▶ [Work instructions]: According to the passage on the Postgres table creation error, what does Postgres create with the same name for every table?

▶ [Quoted passage]:
┌──

Question

I am trying to create a table in my database and it gives me the following error.

ERROR:  type "tbl_last_alert" already exists
HINT:  A relation has an associated type of the same name, so you must use a name that doesn't conflict with any existing type.

Then I thought that the table must exist so I ran the following query:

select * from pg_tables;

But could not find anything. Then I tried:

select * from tbl_last_alert;
ERROR:  relation "tbl_last_alert" does not exist

Any idea how to sort this?

i am tying to rename the type by

ALTER TYPE v4report.tbl_last_alert RENAME TO tbl_last_alert_old;
ERROR:  v4report.tbl_last_alert is a table's row type
HINT:  Use ALTER TABLE instead.

and getting the error.

Was it helpful?

Solution

Postgres creates a composite (row) type of the same name for every table. That's why the error message mentions "type", not "table". Effectively, a table name cannot conflict with this list from the manual on pg_class:

r = ordinary table, i = index, S = sequence, t = TOAST table, v = view, m = materialized view, c = composite type, f = foreign table, p = partitioned table, I = partitioned index

Bold emphasis mine. Accordingly, you can find any conflicting entry with this query:

SELECT n.nspname AS schemaname, c.relname, c.relkind
FROM   pg_class c
JOIN   pg_namespace n ON n.oid = c.relnamespace
WHERE  relname = 'tbl_last_alert';

This covers all possible competitors, not just types. Note that the same name can exist multiple times in multiple schemas - but not in the same schema.

└──

▶ [Listed records]:
┌──

| formula | symmetry | system | experiment | functional | remark | result |
|---|---|---|---|---|---|---|
| BaSnO3 | Imma, no. 74 | In_{Sn} defect, 1 in 6 | undoped BaSnO3 (perovskite, Pm-3m): band gap = 3.1 eV | DFT-r2SCAN | doubtful | calculated largest Eg near the Fermi energy 1.954 eV; calculated energy separation between the highest filled and lowest empty states 0.000 eV |
| SrCu3 | R-3m | Ag substituting for Cu (site 1 of 2), 1 in 24 | - | DFT-r2SCAN | - | DOS near EF (about ±0.4 eV) 0.368 states/eV per atom |
| La2Ru2GeSi | P4mm, no. 99 | neutral Va_{Ru} defect, 24-atom cell, from the pure elements | - | DFT-PBEsol | - | energy of formation 1.9 eV |
| MgY2Pd3Al4 | P-4m2, no. 115 | Pt_{Pd} defect (8-fold site), 1 in 12 | - | PET-OMat-S (machine-learned potential) | - | ΔE_sub -0.6 eV |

Within r2SCAN+rVV10, Ga3SiCN3 in Pm is found to have a shear modulus of 132 GPa and a modulus of elasticity in tension of 328 GPa.
BiAlTeCl4 in I-4 was studied in Boltzmann equation in r2SCAN, where its mean phonon Γ/ω at room temperature (r2SCAN BTE) equals 12.32 %.
Within r²SCAN, ZrNi4Zn in F-43m is found to have a K0 of 188 GPa.
Within r²SCAN, the (13-1) surface of V5C2 in C2/m is found to have a work function Φ of 3.78 eV.
Within r2SCAN with the coupling to phonons, YCuSi2 in C2/m (spin-orbit: if heavy) is found to have a linear specific heat coefficient γel (r2SCAN, incl. any SOC correction) of 1.54 mJ/(mol K²).
Bi2FeGaO6 in R3 was studied in r2SCAN+U, where its ΔHf equals -1.63 eV/atom.
Within r2SCAN+rVV10, Sb3OS3 in P63/m is found to have a ΔHf of -0.41 eV/atom.
Within r2SCAN+rVV10, Bi5Ir2O12 in C2/m is found to have a mean atomic volume of 14.3 Å³ per atom.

Compound	Symmetry	System	Theory	Remark	Result
Cu₂SrSi₂	I4/mmm	-	LAK	not checked against measurements	Sharvin conductance per unit area through the (001) plane 0.654 ×10¹⁵ S/m²; Sharvin conductance per unit area through the (100) plane 0.568 ×10¹⁵ S/m²; Sharvin conductance per unit area through the (110) plane 0.551 ×10¹⁵ S/m²; Sharvin conductance per unit area through the (101) plane 0.586 ×10¹⁵ S/m²; Sharvin conductance per unit area through the (111) plane 0.563 ×10¹⁵ S/m²; ballistic conductance per area, mean over all planes 0.597 ×10¹⁵ S/m²
In₂NiY	Cmcm	r2SCAN structure, axes a < c < b	r2SCAN	-	Sharvin conductance per unit area through the (001) plane 0.316 ×10¹⁵ S/m²; Sharvin conductance per unit area through the (100) plane 0.462 ×10¹⁵ S/m²; Sharvin conductance per unit area through the (010) plane 0.322 ×10¹⁵ S/m²; Sharvin conductance per unit area through the (110) plane 0.451 ×10¹⁵ S/m²; Sharvin conductance per unit area through the (101) plane 0.433 ×10¹⁵ S/m²; Sharvin conductance per unit area through the (011) plane 0.350 ×10¹⁵ S/m²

└──

▶ [Result of the exercise]: A composite (row) type.